Now, at first I thought this soundbyte (originally from Marc Andreesen, on product/market fit) a bit obvious. After all, this is how businesses work. You provide a product or service, somebody in need pays for that product or service, everybody wins. Do we really need to spell out that, if you're going to start a company, somebody should be willing to pay for your thing? But as I thought about this more, I realized - maybe it's not so obvious. After all, there have been a lot of really smart teams over the years that have managed to overlook that critical question - who is your market? I'll toss out a few examples...

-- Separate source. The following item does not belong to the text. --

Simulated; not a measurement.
{"molecule": "ICN", "what": "The cross section and rate for the ionisation of cyanogen iodide by electrons, with its polarisability, in the gas", "formula": "CIN", "smiles": "IC#N", "about": "Each species is calculated as one molecule in vacuum, in its lowest form found. Molecules are chosen to fill series, and some have never been made.", "series": ["The ions of the nitriles XCN, in the gas"], "method": {"structure": "The lowest form found of the neutral, a singlet, from starts that the learned potential OrbMol-v2 proposed. It was relaxed in ωB97X-D3(BJ), in PySCF.", "cross_section": "The binary-encounter-Bethe (BEB) model of Kim and Rudd (Phys. Rev. A 50, 3954), a formula with no fitted constant, on the binding and kinetic energies of Hartree–Fock orbitals from PySCF 2.15.1. Those are in def2-TZVP. The highest level is moved to ωB97M-V's vertical ionisation energy, and the others keep Hartree–Fock's, which are often too deep. The rates depend strongly on those levels, so they're rougher than the peak. It's the total over all the ions that a collision gives, but leaves out excitation followed by autoionisation. Atoms beyond Ne have that basis uncontracted, and SBKJC core potentials, after Huo and Kim (Chem. Phys. Lett. 319, 576). Ionisation from those cores is left out.", "dipole_and_polarisability": "ωB97M-V without its VV10 term, in PySCF, with all electrons in x2c-TZVPPall and diffuse functions. The polarisability is the electronic part alone, from the dipole in small static fields."}, "checks_against_measurements": ["On 21 measured peak cross sections of main-group molecules (organics, etchants and a few radicals), BEB is off by a mean of 1.41 Å² (15.7%), which passes the limit of 20% that was set beforehand, as do its trends. It had no case like this one, so this counts as unchecked.", "The rates, and the cross sections away from the peak, aren't checked.", "On 16 measured polarisabilities (of hydrides, halides, three metallocenes and OsO4), ωB97M-V is off by a mean of 0.31 Å³ (3.6%), which passes the limit of 6% that was set beforehand, as do its trends. It had no case like this one, so this counts as unchecked."], "vertical_ionisation_energy_eV": {"ωB97M-V": 10.77, "PBE0-D3(BJ)": 10.71, "r²SCAN-D4": 10.64, "B2GP-PLYP-D3(BJ)": 10.81, "CCSD(T)": 10.83}, "Hartree–Fock_orbitals_[binding_eV,kinetic_eV,electrons]": [[11.2, 20.0, 4, "moved to the ionisation energy"], [14.3, 30.7, 4], [15.4, 47.2, 2], [18.1, 34.2, 2], [27.0, 16.0, 2], [33.8, 60.6, 2], [307.8, 435.8, 2], [424.4, 602.1, 2]], "BEB_cross_section_Å²": {"12 eV": 0.349, "15 eV": 1.26, "20 eV": 3.08, "30 eV": 5.46, "50 eV": 7.26, "70 eV": 7.55, "100 eV": 7.23, "200 eV": 5.6, "500 eV": 3.23, "1000 eV": 1.94}, "its_peak": {"eV": 68, "Å²": 7.55}, "BEB_rate_coefficient_for_Maxwellian_electrons_m³_per_s": {"kT = 2 eV": {"value": 1.9e-16, "with_the_methods'_highest_and_lowest_ionisation_energies": [1.9e-16, 2.1e-16]}, "kT = 3 eV": {"value": 1.7e-15, "with_the_methods'_highest_and_lowest_ionisation_energies": [1.6e-15, 1.7e-15]}, "kT = 5 eV": {"value": 1.1e-14, "with_the_methods'_highest_and_lowest_ionisation_energies": [1.1e-14, 1.1e-14]}, "kT = 10 eV": {"value": 5.5e-14, "with_the_methods'_highest_and_lowest_ionisation_energies": [5.5e-14, 5.6e-14]}}, "in_ωB97M-V": {"dipole_moment_D": 3.74, "mean_polarisability_Å³": 7.16}, "atoms_in_ωB97X-D3(BJ)_Å": "I 0.000 0.000 0.000; C -1.985 0.094 0.015; N -3.135 0.149 0.024", "run_times": ["ωB97X-D3(BJ) relaxations of a neutral species, with its vibrations, and its single points in four functionals and with spin–orbit coupling, and its ions at that structure, its Hartree–Fock orbitals and its dipole in small fields, in PySCF (3 atoms): 204 s on 4 vCPUs (AMD EPYC)."]}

HP's ill-fated Kittyhawk project is now a classic tale of business woe, but one we can still learn from. In 1991, a few senior managers at HP decided to create a team with a special mission. That mission was to develop what would be, at 1.3", the world's smallest disc drive. Recruits for the team even had to sign a creed saying "I am going to build a small, dumb, cheap disk drive." This creed served to reinforce that this team would be different than the other disk drive teams at HP, teams that were focused on maximizing hard drive capacity and minimizing per-megabyte cost. At this point Kittyhawk's marketing team was, in parallel, considering the product's market. They had managers from Nintendo and other companies expressing great interest in the product - if the team could maintain their targeted $50 price point. Product, meet market. But somewhere after this, it all went wrong. The team wanted to hit more aggressive financial goals, so they added features (and cost) to the drive, and went for lucrative nascent markets like the PDAs and ultra-thin laptops. The problem is that these markets either never really materialized (PDAs), or were focused on the capacity/cost metrics typical of disk drives at the time. The Kittyhawk team was left with a product too expensive for the markets that had wanted it, and too underfeatured for the markets they had wanted to sell to. Eventually the product was discontinued - a very expensive and very public waste of time for HP.

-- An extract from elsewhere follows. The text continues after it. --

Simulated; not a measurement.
{"formula": "Pr7Co6Al7", "space_group": "P4/mbm", "property": "altermagnetism and spin splitting", "method": {"name": "r²SCAN", "program": "our DFT code", "known_error": "Its classing of a given order agreed with a second analysis for all 137 antiferromagnets in our tests, so it is as sure as the calculated order and structure."}, "notes": ["The class leaves out the moments of the 4f electrons that are held in the core, and so holds only while those have no order of their own.", "The remaining notes are on the crystal's structure and ground state.", "Pr is calculated as trivalent, with its 4f electrons held in the core, so their moment and levels are left out. Its PAW file is pslibrary's, regenerated with an added f projector that was set by agreement with VASP.", "r²SCAN puts the magnetic metals Cr, Fe and Co too low in energy beside many of their compounds, so one that has been made can seem unstable, most of all where that element is among its competing phases.", "r²SCAN can give a metal moments that are too large, or that the real one lacks, and can choose the wrong order."], "caution": "The crystal's structure or ground state is in some doubt; see the notes after the results.", "values": {"is_altermagnet_without_4f_moments": false, "largest_spin_moment_within_a_sphere_without_4f_moments_μB": 1.28, "best_other_order_less_best_altermagnet_meV_per_magnetic_atom": -15}, "structure": {"cell": {"a": 13.943, "c": 4.213}, "sites": [["Pr", "2a", 0, 0, 0], ["Pr", "4h", 0.133, 0.633, 0.5], ["Pr", "8i", 0.0451, 0.2613, 0], ["Co", "4h", 0.4272, 0.9272, 0.5], ["Co", "8i", 0.169, 0.7879, 0], ["Al", "2d", 0, 0.5, 0], ["Al", "4h", 0.2876, 0.7876, 0.5], ["Al", "8j", 0.1017, 0.8602, 0.5]], "relaxed_in": "r²SCAN", "starting_structure": "a measured one from the Crystallography Open Database"}, "ground_state": {"method": "r²SCAN", "program": "our DFT code", "energy_above_hull_meV_per_atom": 84, "magnetic_order_without_4f_moments": "antiferromagnetic"}, "notes_on_the_results": {"notes": ["In the calculated order, spins are parallel out to 2.34 Å, and opposed in all of the Co1–Co1 pairs at 2.87 Å. An element's sites are numbered as they come in the structure. The real crystal's pattern can be another.", "It isn't an altermagnet, since a translation takes one spin's atoms to the other's, which makes the two spins' bands the same at every k-point. Of the orders that were searched, the best altermagnet lies 15 meV per Co higher.", "The remaining notes are on the crystal's structure and ground state.", "In its magnetic order, a distortion shifts atoms by up to 0.02 Å, which is averaged out in the structure that is given."]}}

A more recent tale is that of Boston's Rethink Robotics. Rethink Robotics was founded in 2008, with the goal of making a robot that could work alongside, and even learn from, real people. The robot would be safe and available at a price-point accessible for small businesses. The team at Rethink seems to have had a very "build it, and they will come" attitude, never diving in deep to figure out what markets were most interested in what they were working on, and how that should inform their engineering. Their first robot, Baxter, had a lukewarm reception across the board. One article on Rethink describes the team interacting with the owner of a small plastic parts producer near Boston. The Rethink team was shocked to discover that the robot's capabilities would need to be doubled before it would be useful at the factory. The company eventually had to lay off almost a quarter of its staff, raise more money, and try to refocus their product on particular market segments. Now with seven years gone by and over 110 million dollars in funding raised, the future of Rethink Robotics is still very much an open question.
How do companies get to this position, with the money spent, the tech built, and nobody interested in buying? I imagine a good portion of the problem stems from being too tech-driven. Tech-driven teams build cool things because they have the smarts and the passion to do so, because they love to create, and because they want to see their dreams become reality. And - don't get me wrong - I think being tech-driven is fantastic. Tech-driven teams are the innovators, the envelope-pushers, the ones reaching for the future because it's just so close. But when you're focused purely on the technology, it's easy to overlook the question of who is your market. And the question of market is critical to ask - and answer - as soon as possible. Why? Because your market selection feeds back into your product engineering. Think about it. During any product development effort, you have to make engineering tradeoffs. Should the hard drive be less expensive, or more feature complete? Should the robot have two arms that can raise 100 pounds each, or one arm that can raise 200 pounds? Should you prioritize X, or prioritize Y? It's your understanding of your target market that will help you make these engineering choices, and leave you with a product that is both technically exciting, and valuable for your business.